* [Given passage]
- Opening Delimiter -
Setup MLflow on Kubernetes
MLflow is an open-source platform for managing the end-to-end machine learning lifecycle. Integrating it with Kubernetes allows scalable deployment, artifact storage, and tracking capabilities, essential for managing production-level ML models. This guide walks through the setup of MLflow on Kubernetes, configuring PostgreSQL as the backend, MinIO as the artifact store.
Dependencies
Before diving into the setup, ensure you have the following dependencies ready:
- PostgreSQL as a Backend Store
- Ensure namespace of PersistentVolumeClaim is set to mlops
- Ensure namespace of Deployment is set to mlops
- Ensure namespace of PersistentVolumeClaim is set to mlops
- Ensure namespace of Service is set to mlops & Service Port set to 5432 - MinIO for storing Artifacts
- A Private Container Registry to host your custom MLflow Docker image
These components will enable smooth data storage and access for MLflow tracking.
Install Mlflow Tracking Server
We will install MLflow on Kubernetes using a custom Docker image. Begin by creating a self-signed certificate for secure communication.
- Closing Delimiter -
* [Set of tasks]
(1) Decide whether each statement agrees with the MLflow setup guide. Answer yes or no for each, and quote the exact words of the guide that settle it.
(a) The guide configures PostgreSQL as the backend.
(b) The custom MLflow Docker image is hosted in a public container registry.
(c) The installation of the MLflow tracking server begins with creating a self-signed certificate.
(2) In the MLflow setup guide, what port should the PostgreSQL Service be set to?
(3) According to the MLflow setup guide, why is MLflow integrated with Kubernetes? Answer in one to three sentences.

* [Study material]
- Opening Delimiter -
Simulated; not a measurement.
{"formula": "ScCuIn5", "space_group": "P4/mmm", "property": "plasma frequency and Fermi velocity", "method": {"name": "r²SCAN", "program": "The DFT code and BoltzTraP2 26.3.1", "known_error": "In our tests on 28 metals, its plasma frequencies missed the measured ones by 13% in the median and were mostly too high, most of all in the magnets Fe and FeSn, at 1.7 and 2.6 times the measured."}, "notes": ["BoltzTraP2 interpolated the bands from 320 irreducible k-points. The sums over the Fermi surface are at 300 K, without spin–orbit coupling. The plasma frequency is Drude's, unscreened. All electrons are taken to have one mean free path λ, which isn't calculated. Correlations that make electrons heavier are left out."], "values": {"plasma_frequency_eV": 5.45, "rms_fermi_velocity_1e5_m_per_s": 8.03, "resistivity_times_mean_free_path_1e-16_ohm_m2": 14.3, "lowest_plasma_frequency_eV": 5.26, "highest_plasma_frequency_eV": 5.54, "resistivity_times_mean_free_path_along_best_axis_1e-16_ohm_m2": 14.2, "resistivity_times_mean_free_path_along_worst_axis_1e-16_ohm_m2": 14.4}, "structure": {"cell": {"a": 4.594, "c": 7.321}, "sites": [["Sc", "1a", 0, 0, 0], ["Cu", "1b", 0, 0, 0.5], ["In", "1c", 0.5, 0.5, 0], ["In", "4i", 0, 0.5, 0.2947]], "relaxed_in": "r²SCAN", "starting_structure": "a calculated one from the Alexandria database"}, "ground_state": {"method": "r²SCAN", "program": "dft", "energy_above_hull_meV_per_atom": 40, "magnetic_order": "none"}, "notes_on_the_results": {"notes": ["The plasma frequency is 5.54 eV in the ab plane and 5.26 along c, with a root mean square of 5.45. On their own k-mesh, these sums have 0.39 states per eV and atom at the Fermi level.", "The resistivity times λ is 14.2 × 10⁻¹⁶ Ω m² in the ab plane and 14.4 along c, with a harmonic mean of 14.3."]}, "run_times": {"this_property": ["r²SCAN single point with band energies, 2 runs (7 atoms, 294 k-points): 11 s (bands at 60 k-points) and 14 s (bands at 144 k-points) on 4 vCPUs (AMD EPYC).", "r²SCAN single point with band energies, 3 runs (7 atoms, 294 k-points, bands at 320 k-points): 8 to 10 s each on 16 vCPUs (AMD EPYC), summing to 27 s.", "BoltzTraP2, band interpolation and Boltzmann transport, 3 runs (7 atoms, 5 bands): from 10 s (320 irreducible k-points) to 11 s (144 irreducible k-points) on 4 vCPUs (AMD EPYC), summing to 32 s.", "Together these used 11 vCPU-minutes."]}}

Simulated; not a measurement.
{"formula": "ZnGa6Sn", "space_group": "P-1", "property": "electric field gradients and quadrupole couplings", "method": {"name": "r²SCAN", "program": "dft", "known_error": "In our tests on 74 crystals, 83 quadrupole couplings of various elements lay typically 10% from the measured ones, and within 25% four times in five, though small ones can be far off."}, "notes": ["The gradients are for atoms at rest. Vzz is the tensor's principal value of largest size. A coupling is the size of eQVzz/h, for the isotope's tabulated quadrupole moment Q (Stone, IAEA, INDC(NDS)-0833, 2021). A site's number counts its element's sites in the structure's order.", "Spin–orbit coupling is left out, which can move the gradients at and beside Sn. In our tests it moved some heavy elements' by next to nothing, and Bi's in Bi₂Se₃ by over half.", "The remaining notes are on the crystal's structure and ground state.", "r²SCAN puts grey tin, the reference for Sn, about 0.1 eV per atom too far below white tin, the metal (against the real difference in Mehl et al., arXiv:2010.07168). So a metal's formation energy can be about 0.1 eV too high for each Sn atom, as our fit to measured intermetallics also finds, with a wide scatter. That changes its energy above the hull only where elemental Sn is a competing phase."], "caution": "Some of these results are doubtful; see the notes after them.", "values": {"sites": {"Zn": {"Vzz_1e21_V_per_m2": -5.42, "asymmetry": 0.16, "isotope": "67Zn", "quadrupole_coupling_size_MHz": 16.0, "highest_NQR_line_MHz": 4.77}, "Ga1": {"Vzz_1e21_V_per_m2": -6.83, "asymmetry": 0.13, "Vzz_axis": "at 41° to its shortest bond (to Zn)", "isotope": "69Ga", "quadrupole_coupling_size_MHz": 28.2, "highest_NQR_line_MHz": 14.2}, "Ga2": {"Vzz_1e21_V_per_m2": -6.14, "asymmetry": 0.23, "Vzz_axis": "at 42° to its shortest bond (to Ga)", "isotope": "69Ga", "quadrupole_coupling_size_MHz": 25.4, "highest_NQR_line_MHz": 12.8}, "Ga3": {"Vzz_1e21_V_per_m2": -5.6, "asymmetry": 0.23, "Vzz_axis": "at 32° to its shortest bond (to Zn)", "isotope": "69Ga", "quadrupole_coupling_size_MHz": 23.2, "highest_NQR_line_MHz": 11.7}, "Sn": {"Vzz_1e21_V_per_m2": -12.4, "asymmetry": 0.03}}}, "structure": {"cell": {"a": 4.289, "b": 5.571, "c": 7.32, "alpha": 62.26, "beta": 85.97, "gamma": 84.3}, "sites": [["Zn", "1a", 0, 0, 0], ["Ga", "2i", 0.2509, 0.6423, 0.8785], ["Ga", "2i", 0.2528, 0.0961, 0.3676], ["Ga", "2i", 0.4998, 0.2403, 0.7944], ["Sn", "1g", 0, 0.5, 0.5]], "relaxed_in": "r²SCAN", "starting_structure": "a calculated one from the Alexandria database"}, "ground_state": {"method": "r²SCAN", "program": "dft", "energy_above_hull_meV_per_atom": 115, "magnetic_order": "none"}, "notes_on_the_results": {"notes": ["By Löwdin's projections, Ga1's p orbital along the axis of Vzz holds 0.77 electrons, and the two across it 0.60 each on average; Ga2's p orbital along the axis of Vzz holds 0.71 electrons, and the two across it 0.59 each on average; Ga3's p orbital along the axis of Vzz holds 0.83 electrons, and the two across it 0.64 each on average. These counts move charge from anions to cations, so they compare only between sites with like neighbours, and to about 0.03 electron. In our tests an imbalance of under 0.2 electron followed the gradient poorly.", "At Zn and Sn, a coarser mesh of k-points may change the gradient by up to a quarter, or by 0.04 × 10²¹ V/m² where it is small."]}, "run_times": {"this_property": ["r²SCAN single point with electric field gradients, 2 runs (8 atoms): 31 s (1,280 k-points) and 60 s (2,600 k-points) on 16 vCPUs (AMD EPYC).", "r²SCAN single point (8 atoms, 576 k-points): 24 s on 16 vCPUs (AMD EPYC).", "Together these used 31 vCPU-minutes."]}}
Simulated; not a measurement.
{"formula": "La2PdAgZn4", "space_group": "Amm2", "property": "electric field gradients and quadrupole couplings", "method": {"name": "r²SCAN", "program": "our DFT code", "known_error": "In our tests on 74 crystals, 83 quadrupole couplings of various elements lay typically 10% from the measured ones, and within 25% four times in five, though small ones can be far off."}, "notes": ["The gradients are for atoms at rest. Vzz is the tensor's principal value of largest size. A coupling is the size of eQVzz/h, for the isotope's tabulated quadrupole moment Q (Stone, IAEA, INDC(NDS)-0833, 2021). A site's number counts its element's sites in the structure's order.", "The gradient at Pd is what is left of large parts that cancel. In our repeats of gradients over 0.3 × 10²¹ V/m² that passed our other checks, our DFT code's and VASP's sizes differed by over a quarter at 3 of 36 sites of Pd and 12 of 55 of Pt."], "caution": "Some of these results are doubtful; see the notes after them.", "values": {"sites": {"La1": {"Vzz_1e21_V_per_m2": 7.77, "asymmetry": 0.33, "Vzz_axis": "along a", "isotope": "139La", "quadrupole_coupling_size_MHz": 38.7, "highest_NQR_line_MHz": 8.2}, "La2": {"Vzz_1e21_V_per_m2": -5.43, "asymmetry": 0.96, "Vzz_axis": "along b", "isotope": "139La", "quadrupole_coupling_size_MHz": 27.1, "highest_NQR_line_MHz": 5.23}, "Pd": {"Vzz_1e21_V_per_m2": 16.5, "asymmetry": 0.1, "isotope": "105Pd", "quadrupole_coupling_size_MHz": 264, "highest_NQR_line_MHz": 79.1}, "Ag": {"Vzz_1e21_V_per_m2": 14.7, "asymmetry": 0.19}, "Zn1": {"Vzz_1e21_V_per_m2": 3.02, "asymmetry": 0.75, "isotope": "67Zn", "quadrupole_coupling_size_MHz": 8.91, "highest_NQR_line_MHz": 2.46}, "Zn2": {"Vzz_1e21_V_per_m2": -2.1, "asymmetry": 0.0, "isotope": "67Zn", "quadrupole_coupling_size_MHz": 6.18, "highest_NQR_line_MHz": 1.85}}}, "structure": {"cell": {"a": 7.032, "b": 4.587, "c": 10.037}, "sites": [["La", "2a", 0, 0, 0], ["La", "2b", 0.5, 0, 0.1666], ["Pd", "2a", 0, 0, 0.2856], ["Ag", "2b", 0.5, 0, 0.8721], ["Zn", "4c", 0.1828, 0, 0.711], ["Zn", "4c", 0.3114, 0, 0.4506]], "relaxed_in": "r²SCAN", "starting_structure": "a calculated one from the Open Quantum Materials Database"}, "ground_state": {"method": "r²SCAN", "program": "our DFT code", "energy_above_hull_meV_per_atom": 22, "magnetic_order": "none"}, "notes_on_the_results": {"notes": ["At Pd, Ag, Zn1 and Zn2, a coarser mesh of k-points may change the gradient by up to a quarter, or by 0.04 × 10²¹ V/m² where it is small.", "Where the asymmetry is near 1, Vzz's sign and axis say little."]}, "run_times": {"this_property": ["Our DFT code, r²SCAN single point with electric field gradients, 2 runs (8 atoms): 27 s (1,344 k-points) and 32 s (2,304 k-points) on 16 vCPUs (AMD EPYC)."]}}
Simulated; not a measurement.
{"formula": "K3PmY2Se6", "space_group": "C2/m", "property": "band gap", "method": {"name": "HSE06, without phonons or spin–orbit coupling", "program": "our DFT code", "known_error": "In our tests on six semiconductors with 4f electrons in the core, HSE06's gap was narrower than the measured one, mostly an edge of absorption, by 0.35 eV on average and by up to 0.6."}, "notes": ["HSE06's band edges were sought on its k-mesh, at points where the ground state's bands lie at or near their edges, and where its own levels pointed to a narrower gap. So a place that symmetry doesn't fix is usually taken from those bands, and is only rough.", "Real 4f levels can lie within the gap, and absorb light below it.", "Coordinates of k are in the reciprocal axes of the conventional cell.", "The remaining notes are on the crystal's structure and ground state.", "Pm is calculated as trivalent, with its 4f electrons held in the core, so their moment and levels are left out. Its PAW file is pslibrary's, regenerated with an added f projector that was set by agreement with VASP."], "structure": {"cell": {"a": 7.297, "b": 12.64, "c": 7.941, "beta": 107.85}, "sites": [["K", "2a", 0, 0, 0], ["K", "4g", 0, 0.3347, 0], ["Pm", "2d", 0, 0.5, 0.5], ["Y", "4h", 0, 0.1669, 0.5], ["Se", "4i", 0.2305, 0, 0.7094], ["Se", "8j", 0.2397, 0.3304, 0.7098]], "relaxed_in": "r²SCAN+rVV10", "starting_structure": "a calculated one from the Alexandria database"}, "values": {"band_gap_eV": 2.72, "gap_type": "indirect", "valence_top_at": "Γ", "conduction_bottom_at": "zone-boundary point k = (0, 1, 0)", "least_direct_gap_eV": 3.21, "least_direct_gap_at": "near k = (0, 0.85, 0)"}, "ground_state": {"method": "r²SCAN+rVV10", "program": "our DFT code", "energy_above_hull_meV_per_atom": 2, "band_gap_eV": 2.24, "magnetic_order_without_4f_moments": "none"}, "run_times": {"this_property": ["Our DFT code, HSE06 single point with band energies (12 atoms, 30 k-points, bands at 6 k-points): 10 min on 16 vCPUs (Intel Xeon)."]}}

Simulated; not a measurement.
{"formula": "La2Sn2O7", "space_group": "Fd-3m", "property": "Bader charges", "method": {"name": "r²SCAN, with Bader's analysis of the density", "program": "our DFT code", "known_error": "In our tests on over 100 crystals, our DFT code's and VASP's mean charges of an element differed by 0.01 e in the median, and by about 0.3 e at most, in perchlorates, where our DFT code's match a calculation with all the electrons."}, "notes": ["A Bader charge is not an oxidation state: in a salt it's usually smaller, and in an alloy it also counts how the atoms share the space.", "Our own script averages the atoms' charges, and gives any maximum of the density on a bond between two like atoms of a non-metal or metalloid to those atoms.", "The values leave out spin–orbit coupling.", "The remaining notes are on the crystal's structure and ground state.", "The gap in r²SCAN is typically 20 to 30% too narrow, by our tests."], "values": {"mean_charges_e": {"La": 2.17, "Sn": 2.57, "O": -1.35}, "mean_basin_volumes_Å3": {"La": 18.1, "Sn": 10.2, "O": 14.0}}, "structure": {"origin_choice": 2, "cell": {"a": 10.728}, "sites": [["La", "16c", 0, 0, 0], ["Sn", "16d", 0.5, 0.5, 0.5], ["O", "8a", 0.125, 0.125, 0.125], ["O", "48f", 0.4201, 0.125, 0.125]], "relaxed_in": "r²SCAN", "starting_structure": "a calculated one from the Materials Project"}, "ground_state": {"method": "r²SCAN", "program": "our DFT code", "energy_above_hull_meV_per_atom": 0, "magnetic_order": "none"}, "run_times": {"this_property": ["Our DFT code, r²SCAN single point with Bader charges (22 atoms, 5×5×5 k-mesh): 13 s on 4 vCPUs (AMD EPYC)."]}}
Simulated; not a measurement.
{"formula": "Os", "space_group": "P6_3/mmc", "property": "the elastic constants, and the bulk, shear and Young's moduli", "method": {"name": "small strains, starting from the crystal as relaxed in optB86b-vdW", "program": "VASP 6.6.1", "run_in": "optB86b-vdW", "as_run": ["VASP strained the relaxed crystal, in optB86b-vdW."], "in_general": "The cell is strained slightly along each independent direction, its atoms are relaxed, and the elastic constants are read from the stresses, in the ground state's own method and magnetic order. The moduli are Hill's means for a dense polycrystal at 0 K. They say how a perfect crystal gives at first, and nothing of when it yields or breaks. Our DFT code, VASP or ABINIT gives the forces and stresses, and our own scripts fit the constants to them. Outside our DFT code they also relax the atoms, and they correct VASP's stress for its cutoff."}, "notes": ["VASP strained the relaxed crystal, in optB86b-vdW."], "values": {"bulk_modulus_in_GPa": 416, "shear_modulus_in_GPa": 269, "Young's_modulus_in_GPa": 664}, "structure": {"cell": {"a": 2.744, "c": 4.331}, "sites": [["Os", "2c", "1/3", "2/3", 0.25]], "relaxed_in": "optB86b-vdW", "starting_structure": "a measured one from the Crystallography Open Database"}, "notes_on_the_results": {"notes": ["Elastic constants in GPa (atoms relaxed under strains of about 2%, x along a and y in the plane of a and b): C₁₁ = 759, C₁₂ = 232, C₁₃ = 228, C₃₃ = 851, C₄₄ = 262.", "A polycrystal, by Hill's mean: bulk modulus 416 GPa, shear modulus 269 GPa, Young's modulus 664 GPa, Poisson's ratio 0.23."]}, "run_times": {"this_calculation": ["The learned potential PET-OMat, finite-difference Hessian to precondition DFT's relaxation, 4 runs (2 atoms): 1 to 9 s each on 4 vCPUs (AMD EPYC), summing to 19 s.", "VASP, optB86b-vdW relaxation in a fixed cell for the elastic constants, 4 runs (2 atoms, 17,100 k-points): from 52 s (1 step) to 12 min (2 steps) on 16 vCPUs, summing to 22 min.", "Together these used 6.0 vCPU-hours."]}}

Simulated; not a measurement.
{"formula": "Hg11Ga4As4Br16", "space_group": "C2/m", "property": "electric field gradients and quadrupole couplings", "method": {"name": "r²SCAN+rVV10", "program": "dft", "known_error": "In our tests on 74 crystals, 83 quadrupole couplings of various elements lay typically 10% from the measured ones, and within 25% four times in five, though small ones can be far off."}, "notes": ["The gradients are for atoms at rest. Vzz is the tensor's principal value of largest size. A coupling is the size of eQVzz/h, for the isotope's tabulated quadrupole moment Q (Stone, IAEA, INDC(NDS)-0833, 2021). A site's number counts its element's sites in the structure's order. The gradients are calculated with harder PAW data than usual, which can change the gradients at elements other than Hg by about a tenth.", "Spin–orbit coupling is left out, which can move the gradients at and beside Hg. In our tests it moved some heavy elements' by next to nothing, and Bi's in Bi₂Se₃ by over half.", "The remaining notes are on the crystal's structure and ground state.", "The gap in r²SCAN+rVV10 is typically 20 to 30% too narrow, by our tests."], "caution": "Some of these results are doubtful; see the notes after them.", "values": {"sites": {"Ga1": {"Vzz_1e21_V_per_m2": 1.14, "asymmetry": 0.86, "isotope": "69Ga", "quadrupole_coupling_size_MHz": 4.73, "highest_NQR_line_MHz": 2.64}, "Ga2": {"Vzz_1e21_V_per_m2": -3.06, "asymmetry": 0.15, "isotope": "69Ga", "quadrupole_coupling_size_MHz": 12.7, "highest_NQR_line_MHz": 6.36}, "As1": {"Vzz_1e21_V_per_m2": 1.67, "asymmetry": 0.69, "isotope": "75As", "quadrupole_coupling_size_MHz": 12.5, "highest_NQR_line_MHz": 6.75}, "As2": {"Vzz_1e21_V_per_m2": 0.82, "asymmetry": 0.47, "isotope": "75As", "quadrupole_coupling_size_MHz": 6.15, "highest_NQR_line_MHz": 3.19}, "Br1": {"Vzz_1e21_V_per_m2": 36.8, "asymmetry": 0.07, "isotope": "79Br", "quadrupole_coupling_size_MHz": 275, "highest_NQR_line_MHz": 137}, "Br2": {"Vzz_1e21_V_per_m2": 32.3, "asymmetry": 0.0, "isotope": "79Br", "quadrupole_coupling_size_MHz": 241, "highest_NQR_line_MHz": 120}, "Br3": {"Vzz_1e21_V_per_m2": 41.8, "asymmetry": 0.2, "isotope": "79Br", "quadrupole_coupling_size_MHz": 312, "highest_NQR_line_MHz": 157}, "Br4": {"Vzz_1e21_V_per_m2": 33.0, "asymmetry": 0.02, "isotope": "79Br", "quadrupole_coupling_size_MHz": 246, "highest_NQR_line_MHz": 123}, "Br5": {"Vzz_1e21_V_per_m2": 35.2, "asymmetry": 0.14, "isotope": "79Br", "quadrupole_coupling_size_MHz": 263, "highest_NQR_line_MHz": 132}, "Br6": {"Vzz_1e21_V_per_m2": 32.6, "asymmetry": 0.12, "isotope": "79Br", "quadrupole_coupling_size_MHz": 243, "highest_NQR_line_MHz": 122}}}, "structure": {"cell": {"a": 13.184, "b": 7.575, "c": 22.794, "beta": 101.31}, "sites": [["Hg", "2a", 0, 0, 0], ["Hg", "4i", 0.008, 0, 0.1153], ["Hg", "4i", 0.1943, 0, 0.286], ["Hg", "4i", 0.4592, 0, 0.4436], ["Hg", "8j", 0.0553, 0.2518, 0.7218], ["Ga", "4i", 0.2625, 0, 0.6126], ["Ga", "4i", 0.3147, 0, 0.111], ["As", "4i", 0.0141, 0, 0.2291], ["As", "4i", 0.3813, 0, 0.3324], ["Br", "4i", 0.0845, 0, 0.5779], ["Br", "4i", 0.2959, 0, 0.7177], ["Br", "4i", 0.2804, 0, 0.0081], ["Br", "4i", 0.5069, 0, 0.8496], ["Br", "8j", 0.161, 0.2455, 0.4173], ["Br", "8j", 0.2554, 0.2531, 0.8485]], "relaxed_in": "r²SCAN+rVV10", "starting_structure": "a measured one from the Crystallography Open Database"}, "ground_state": {"method": "r²SCAN+rVV10", "program": "dft", "energy_above_hull_meV_per_atom": 0, "magnetic_order": "none"}, "notes_on_the_results": {"notes": ["Where the asymmetry is near 1, Vzz's sign and axis say little.", "The remaining notes are on the crystal's structure and ground state.", "The crystal's relaxation moved far from the starting structure."]}, "run_times": {"this_property": ["r²SCAN+rVV10 single point with electric field gradients (35 atoms, 36 k-points, 800 eV cutoff): 6.2 min on 16 vCPUs (AMD EPYC)."]}}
- Closing Delimiter -
* [Responses to the tasks]
(1)
(a) Yes: "configuring PostgreSQL as the backend"
(b) No: "A Private Container Registry to host your custom MLflow Docker image"
(c) Yes: "Begin by creating a self-signed certificate for secure communication."

(2) The Service Port should be set to 5432.

(3) Integrating MLflow with Kubernetes allows scalable deployment, artifact storage, and tracking capabilities. These capabilities are essential for managing production-level ML models.